The lenses of our eyes are extremely sensitive. It doesn’t take but a speck of dust to stop us in our tracks so that we can delicately and diligently work to extract the irritating particle. That’s what makes Christ’s illustration concerning the undetected “log in our eye” such an extreme indictment regarding our moral and spiritual insensitivity.
His analogy in Matthew 7 is intended to underscore our predisposition to maintaining a keen awareness regarding other people’s sins, while neglecting to ever critically evaluate ourselves. This can be seen in how we read the Bible – especially its many denunciations. How often do we read about God’s stinging rebukes or promised judgments on the doubting Israelites or the compromising nations, without ever pausing to see ourselves in those passages? How regularly do we read stories of disobedience to God and rebellion against his holy precepts, only to regretfully affirm God’s displeasure with someone else?

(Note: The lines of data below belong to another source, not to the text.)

Computed values

Calculations on triclinic Hf7TiO16 (P1, triclinic) with HSE06 yield an a-axis lattice thermal conductivity at 300 K (BTE, HSE06) of 3.73 W m⁻¹ K⁻¹, a b-axis lattice thermal conductivity at 300 K (HSE06, phonon BTE) of 3.69 W m⁻¹ K⁻¹, a κL along c at 300 K (HSE06, phonon BTE) of 3.32 W m⁻¹ K⁻¹, a cutoff MFP giving half of the total lattice thermal conductivity at 300 K by the BTE with the HSE06 hybrid functional of 24.3 nm, an isotopically pure mean κL at 300 K (HSE06, BTE) of 3.52 W m⁻¹ K⁻¹ and a 4ph share of the total scattering rate of heat-carrying phonons at 300 K (HSE06 phonon BTE) of 7.0 %.
Calculations on orthorhombic CuMgO2 (Cmme, orthorhombic) with HSE06 (remark: without scattering by spins) yield an a-axis lattice thermal conductivity at 300 K (BTE, HSE06) of 17.02 W m⁻¹ K⁻¹, a b-axis lattice thermal conductivity at 300 K (HSE06, phonon BTE) of 18.51 W m⁻¹ K⁻¹, a κL along c at 300 K (HSE06, phonon BTE) of 16.88 W m⁻¹ K⁻¹, an isotopically pure mean κL at 300 K (HSE06, BTE) of 17.95 W m⁻¹ K⁻¹ and a HSE06 BTE lattice thermal conductivity κL in the best-conducting direction at 300 K of 18.51 W m⁻¹ K⁻¹.
With HSE06, we obtain for orthorhombic Bi2Ti2O7 (P2_12_12_1, orthorhombic) an a-axis lattice thermal conductivity at 300 K (BTE, HSE06) of 1.45 W m⁻¹ K⁻¹, a b-axis lattice thermal conductivity at 300 K (HSE06, phonon BTE) of 1.29 W m⁻¹ K⁻¹, a κL along c at 300 K (HSE06, phonon BTE) of 1.46 W m⁻¹ K⁻¹, a cutoff MFP giving half of the total lattice thermal conductivity at 300 K by the BTE with the HSE06 hybrid functional of 1.9 nm, an isotopically pure mean κL at 300 K (HSE06, BTE) of 1.41 W m⁻¹ K⁻¹ and a 4ph share of the total scattering rate of heat-carrying phonons at 300 K (HSE06 phonon BTE) of 15.7 %.
Calculations on TlPbCuSiO4 (P21) with HSE06 yield an a-axis lattice thermal conductivity at 300 K (BTE, HSE06) of 0.49 W m⁻¹ K⁻¹, a b-axis lattice thermal conductivity at 300 K (HSE06, phonon BTE) of 0.52 W m⁻¹ K⁻¹, a κL along c at 300 K (HSE06, phonon BTE) of 0.35 W m⁻¹ K⁻¹, a cutoff MFP giving half of the total lattice thermal conductivity at 300 K by the BTE with the HSE06 hybrid functional of 8.1 nm, an isotopically pure mean κL at 300 K (HSE06, BTE) of 0.47 W m⁻¹ K⁻¹ and a 4ph share of the total scattering rate of heat-carrying phonons at 300 K (HSE06 phonon BTE) of 28.8 %.
With HSE06, we obtain for Cs2RbGaOS2 (P21/c) an a-axis lattice thermal conductivity at 300 K (BTE, HSE06) of 0.33 W m⁻¹ K⁻¹, a b-axis lattice thermal conductivity at 300 K (HSE06, phonon BTE) of 0.27 W m⁻¹ K⁻¹, a κL along c at 300 K (HSE06, phonon BTE) of 0.34 W m⁻¹ K⁻¹, a cutoff MFP giving half of the total lattice thermal conductivity at 300 K by the BTE with the HSE06 hybrid functional of 5.4 nm, an isotopically pure mean κL at 300 K (HSE06, BTE) of 0.31 W m⁻¹ K⁻¹ and a 4ph share of the total scattering rate of heat-carrying phonons at 300 K (HSE06 phonon BTE) of 22.9 %.
With HSE06, we obtain for monoclinic Cs3KHf2O6 (P2_1/m, monoclinic) an a-axis lattice thermal conductivity at 300 K (BTE, HSE06) of 0.47 W m⁻¹ K⁻¹, a b-axis lattice thermal conductivity at 300 K (HSE06, phonon BTE) of 1.44 W m⁻¹ K⁻¹, a κL along c at 300 K (HSE06, phonon BTE) of 0.43 W m⁻¹ K⁻¹, a cutoff MFP giving half of the total lattice thermal conductivity at 300 K by the BTE with the HSE06 hybrid functional of 1.5 nm, an isotopically pure mean κL at 300 K (HSE06, BTE) of 0.79 W m⁻¹ K⁻¹ and a 4ph share of the total scattering rate of heat-carrying phonons at 300 K (HSE06 phonon BTE) of 24.0 %.
With HSE06, we obtain for monoclinic Sm2GeO5 (C2/c, monoclinic) an a-axis lattice thermal conductivity at 300 K (BTE, HSE06) of 2.68 W m⁻¹ K⁻¹, a b-axis lattice thermal conductivity at 300 K (HSE06, phonon BTE) of 2.64 W m⁻¹ K⁻¹, a κL along c at 300 K (HSE06, phonon BTE) of 2.76 W m⁻¹ K⁻¹, a cutoff MFP giving half of the total lattice thermal conductivity at 300 K by the BTE with the HSE06 hybrid functional of 24.3 nm, an isotopically pure mean κL at 300 K (HSE06, BTE) of 2.66 W m⁻¹ K⁻¹ and a 4ph share of the total scattering rate of heat-carrying phonons at 300 K (HSE06 phonon BTE) of 8.4 %.
Calculations on orthorhombic TiGeO4 (Cmmm, orthorhombic) with HSE06 yield an a-axis lattice thermal conductivity at 300 K (BTE, HSE06) of 14.15 W m⁻¹ K⁻¹, a b-axis lattice thermal conductivity at 300 K (HSE06, phonon BTE) of 16.13 W m⁻¹ K⁻¹, a κL along c at 300 K (HSE06, phonon BTE) of 26.87 W m⁻¹ K⁻¹, a cutoff MFP giving half of the total lattice thermal conductivity at 300 K by the BTE with the HSE06 hybrid functional of 25.2 nm, an isotopically pure mean κL at 300 K (HSE06, BTE) of 19.34 W m⁻¹ K⁻¹ and a 4ph share of the total scattering rate of heat-carrying phonons at 300 K (HSE06 phonon BTE) of 6.8 %.
Calculations on orthorhombic MgVO3 (Cmcm, orthorhombic) with HSE06 (remark: without scattering by spins) yield an a-axis lattice thermal conductivity at 300 K (BTE, HSE06) of 16.09 W m⁻¹ K⁻¹, a b-axis lattice thermal conductivity at 300 K (HSE06, phonon BTE) of 12.79 W m⁻¹ K⁻¹, a κL along c at 300 K (HSE06, phonon BTE) of 16.76 W m⁻¹ K⁻¹, an isotopically pure mean κL at 300 K (HSE06, BTE) of 15.31 W m⁻¹ K⁻¹ and a HSE06 BTE lattice thermal conductivity κL in the best-conducting direction at 300 K of 16.76 W m⁻¹ K⁻¹.
Calculations on trigonal Y2ScN3 (P-3m1, trigonal) with HSE06 yield an a-axis lattice thermal conductivity at 300 K (BTE, HSE06) of 12.74 W m⁻¹ K⁻¹, a b-axis lattice thermal conductivity at 300 K (HSE06, phonon BTE) of 12.74 W m⁻¹ K⁻¹, a κL along c at 300 K (HSE06, phonon BTE) of 11.97 W m⁻¹ K⁻¹, a cutoff MFP giving half of the total lattice thermal conductivity at 300 K by the BTE with the HSE06 hybrid functional of 22.2 nm, an isotopically pure mean κL at 300 K (HSE06, BTE) of 12.49 W m⁻¹ K⁻¹ and a 4ph share of the total scattering rate of heat-carrying phonons at 300 K (HSE06 phonon BTE) of 8.6 %.
With HSE06, we obtain for orthorhombic ZnMnS2 (Pmc2_1, orthorhombic) (remark: without scattering by spins) an a-axis lattice thermal conductivity at 300 K (BTE, HSE06) of 22.47 W m⁻¹ K⁻¹, a b-axis lattice thermal conductivity at 300 K (HSE06, phonon BTE) of 19.23 W m⁻¹ K⁻¹, a κL along c at 300 K (HSE06, phonon BTE) of 20.49 W m⁻¹ K⁻¹, an isotopically pure mean κL at 300 K (HSE06, BTE) of 21.39 W m⁻¹ K⁻¹ and a HSE06 BTE lattice thermal conductivity κL in the best-conducting direction at 300 K of 22.47 W m⁻¹ K⁻¹.
With HSE06, we obtain for CaSiTeO6 (P21/c) an a-axis lattice thermal conductivity at 300 K (BTE, HSE06) of 2.36 W m⁻¹ K⁻¹, a b-axis lattice thermal conductivity at 300 K (HSE06, phonon BTE) of 2.72 W m⁻¹ K⁻¹, a κL along c at 300 K (HSE06, phonon BTE) of 3.08 W m⁻¹ K⁻¹, a cutoff MFP giving half of the total lattice thermal conductivity at 300 K by the BTE with the HSE06 hybrid functional of 16.3 nm, an isotopically pure mean κL at 300 K (HSE06, BTE) of 2.73 W m⁻¹ K⁻¹ and a 4ph share of the total scattering rate of heat-carrying phonons at 300 K (HSE06 phonon BTE) of 11.9 %.
Calculations on monoclinic CsCuPTe2Se (P2_1/c, monoclinic) with HSE06 yield an a-axis lattice thermal conductivity at 300 K (BTE, HSE06) of 0.33 W m⁻¹ K⁻¹, a b-axis lattice thermal conductivity at 300 K (HSE06, phonon BTE) of 0.13 W m⁻¹ K⁻¹, a κL along c at 300 K (HSE06, phonon BTE) of 0.12 W m⁻¹ K⁻¹, a cutoff MFP giving half of the total lattice thermal conductivity at 300 K by the BTE with the HSE06 hybrid functional of 2.3 nm, an isotopically pure mean κL at 300 K (HSE06, BTE) of 0.19 W m⁻¹ K⁻¹ and a 4ph share of the total scattering rate of heat-carrying phonons at 300 K (HSE06 phonon BTE) of 26.0 %.
Calculations on InGa3As4 (I-42m) with HSE06 yield an a-axis lattice thermal conductivity at 300 K (BTE, HSE06) of 23.49 W m⁻¹ K⁻¹, a b-axis lattice thermal conductivity at 300 K (HSE06, phonon BTE) of 23.49 W m⁻¹ K⁻¹, a κL along c at 300 K (HSE06, phonon BTE) of 21.97 W m⁻¹ K⁻¹, a cutoff MFP giving half of the total lattice thermal conductivity at 300 K by the BTE with the HSE06 hybrid functional of 265.6 nm, an isotopically pure mean κL at 300 K (HSE06, BTE) of 23.18 W m⁻¹ K⁻¹ and a 4ph share of the total scattering rate of heat-carrying phonons at 300 K (HSE06 phonon BTE) of 9.0 %.
Calculations on tetragonal Hg2GeSiP4 (I-4, tetragonal) with HSE06 yield an a-axis lattice thermal conductivity at 300 K (BTE, HSE06) of 3.89 W m⁻¹ K⁻¹, a b-axis lattice thermal conductivity at 300 K (HSE06, phonon BTE) of 3.89 W m⁻¹ K⁻¹, a κL along c at 300 K (HSE06, phonon BTE) of 3.14 W m⁻¹ K⁻¹, a cutoff MFP giving half of the total lattice thermal conductivity at 300 K by the BTE with the HSE06 hybrid functional of 152.2 nm, an isotopically pure mean κL at 300 K (HSE06, BTE) of 3.71 W m⁻¹ K⁻¹ and a 4ph share of the total scattering rate of heat-carrying phonons at 300 K (HSE06 phonon BTE) of 23.7 %.
With HSE06, we obtain for orthorhombic FeSn2SbO8 (Immm, orthorhombic) (remark: without scattering by spins) an a-axis lattice thermal conductivity at 300 K (BTE, HSE06) of 26.66 W m⁻¹ K⁻¹, a b-axis lattice thermal conductivity at 300 K (HSE06, phonon BTE) of 25.96 W m⁻¹ K⁻¹, a κL along c at 300 K (HSE06, phonon BTE) of 31.79 W m⁻¹ K⁻¹, an isotopically pure mean κL at 300 K (HSE06, BTE) of 28.84 W m⁻¹ K⁻¹ and a HSE06 BTE lattice thermal conductivity κL in the best-conducting direction at 300 K of 31.79 W m⁻¹ K⁻¹.
With HSE06, we obtain for monoclinic Pt2Ga2O7 (P2/m, monoclinic) an a-axis lattice thermal conductivity at 300 K (BTE, HSE06) of 6.68 W m⁻¹ K⁻¹, a b-axis lattice thermal conductivity at 300 K (HSE06, phonon BTE) of 21.22 W m⁻¹ K⁻¹, a κL along c at 300 K (HSE06, phonon BTE) of 5.65 W m⁻¹ K⁻¹, a cutoff MFP giving half of the total lattice thermal conductivity at 300 K by the BTE with the HSE06 hybrid functional of 40.3 nm, an isotopically pure mean κL at 300 K (HSE06, BTE) of 11.24 W m⁻¹ K⁻¹ and a 4ph share of the total scattering rate of heat-carrying phonons at 300 K (HSE06 phonon BTE) of 8.3 %.
With HSE06, we obtain for Cs2BiSb (P21/c) an a-axis lattice thermal conductivity at 300 K (BTE, HSE06) of 0.25 W m⁻¹ K⁻¹, a b-axis lattice thermal conductivity at 300 K (HSE06, phonon BTE) of 0.40 W m⁻¹ K⁻¹, a κL along c at 300 K (HSE06, phonon BTE) of 0.25 W m⁻¹ K⁻¹, a cutoff MFP giving half of the total lattice thermal conductivity at 300 K by the BTE with the HSE06 hybrid functional of 9.7 nm, an isotopically pure mean κL at 300 K (HSE06, BTE) of 0.29 W m⁻¹ K⁻¹ and a 4ph share of the total scattering rate of heat-carrying phonons at 300 K (HSE06 phonon BTE) of 13.5 %.
Calculations on orthorhombic CaV4O10 (Pmm2, orthorhombic) with HSE06 (remark: without scattering by spins) yield an a-axis lattice thermal conductivity at 300 K (BTE, HSE06) of 6.26 W m⁻¹ K⁻¹, a b-axis lattice thermal conductivity at 300 K (HSE06, phonon BTE) of 3.87 W m⁻¹ K⁻¹, a κL along c at 300 K (HSE06, phonon BTE) of 1.53 W m⁻¹ K⁻¹, an isotopically pure mean κL at 300 K (HSE06, BTE) of 3.90 W m⁻¹ K⁻¹ and a HSE06 BTE lattice thermal conductivity κL in the best-conducting direction at 300 K of 6.26 W m⁻¹ K⁻¹.
With HSE06, we obtain for monoclinic CsRbGa2TaO5(AsO4) (Pm, monoclinic) an a-axis lattice thermal conductivity at 300 K (BTE, HSE06) of 0.75 W m⁻¹ K⁻¹, a b-axis lattice thermal conductivity at 300 K (HSE06, phonon BTE) of 0.98 W m⁻¹ K⁻¹, a κL along c at 300 K (HSE06, phonon BTE) of 0.75 W m⁻¹ K⁻¹, a cutoff MFP giving half of the total lattice thermal conductivity at 300 K by the BTE with the HSE06 hybrid functional of 7.6 nm, an isotopically pure mean κL at 300 K (HSE06, BTE) of 0.83 W m⁻¹ K⁻¹ and a 4ph share of the total scattering rate of heat-carrying phonons at 300 K (HSE06 phonon BTE) of 25.8 %.
Calculations on tetragonal MgZrN2 (I4_1/amd, tetragonal) with HSE06 yield an a-axis lattice thermal conductivity at 300 K (BTE, HSE06) of 13.48 W m⁻¹ K⁻¹, a b-axis lattice thermal conductivity at 300 K (HSE06, phonon BTE) of 13.48 W m⁻¹ K⁻¹, a κL along c at 300 K (HSE06, phonon BTE) of 11.10 W m⁻¹ K⁻¹, a cutoff MFP giving half of the total lattice thermal conductivity at 300 K by the BTE with the HSE06 hybrid functional of 104.1 nm, an isotopically pure mean κL at 300 K (HSE06, BTE) of 12.97 W m⁻¹ K⁻¹ and a 4ph share of the total scattering rate of heat-carrying phonons at 300 K (HSE06 phonon BTE) of 10.2 %.
Calculations on hexagonal Y2O2S (P6_3/mmc, hexagonal) with HSE06 yield an a-axis lattice thermal conductivity at 300 K (BTE, HSE06) of 16.47 W m⁻¹ K⁻¹, a b-axis lattice thermal conductivity at 300 K (HSE06, phonon BTE) of 16.47 W m⁻¹ K⁻¹, a κL along c at 300 K (HSE06, phonon BTE) of 11.00 W m⁻¹ K⁻¹, a cutoff MFP giving half of the total lattice thermal conductivity at 300 K by the BTE with the HSE06 hybrid functional of 41.6 nm, an isotopically pure mean κL at 300 K (HSE06, BTE) of 14.70 W m⁻¹ K⁻¹ and a 4ph share of the total scattering rate of heat-carrying phonons at 300 K (HSE06 phonon BTE) of 3.2 %.
With HSE06, we obtain for SrAlGeO3(BO3) (R-3) an a-axis lattice thermal conductivity at 300 K (BTE, HSE06) of 10.10 W m⁻¹ K⁻¹, a b-axis lattice thermal conductivity at 300 K (HSE06, phonon BTE) of 10.10 W m⁻¹ K⁻¹, a κL along c at 300 K (HSE06, phonon BTE) of 2.78 W m⁻¹ K⁻¹, a cutoff MFP giving half of the total lattice thermal conductivity at 300 K by the BTE with the HSE06 hybrid functional of 24.5 nm, an isotopically pure mean κL at 300 K (HSE06, BTE) of 7.76 W m⁻¹ K⁻¹ and a 4ph share of the total scattering rate of heat-carrying phonons at 300 K (HSE06 phonon BTE) of 6.2 %.
Calculations on triclinic Sm2B4O9 (P-1, triclinic) with HSE06 yield an a-axis lattice thermal conductivity at 300 K (BTE, HSE06) of 5.22 W m⁻¹ K⁻¹, a b-axis lattice thermal conductivity at 300 K (HSE06, phonon BTE) of 4.17 W m⁻¹ K⁻¹, a κL along c at 300 K (HSE06, phonon BTE) of 4.72 W m⁻¹ K⁻¹, a cutoff MFP giving half of the total lattice thermal conductivity at 300 K by the BTE with the HSE06 hybrid functional of 54.3 nm, an isotopically pure mean κL at 300 K (HSE06, BTE) of 4.63 W m⁻¹ K⁻¹ and a 4ph share of the total scattering rate of heat-carrying phonons at 300 K (HSE06 phonon BTE) of 4.4 %.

This is a dangerous practice and one that we must ask God to help us overcome. We must be willing, first and foremost, to stare intently into God’s word as “a mirror” reflecting our own lives (Jms.1:22-25). We must linger over each Scriptural rebuke and allow God’s Spirit to “search the heart and test the mind” (Jer.17:10). “Then,” Jesus said, “you will see clearly to take the speck out of your brother’s eye” (Mt.7:5).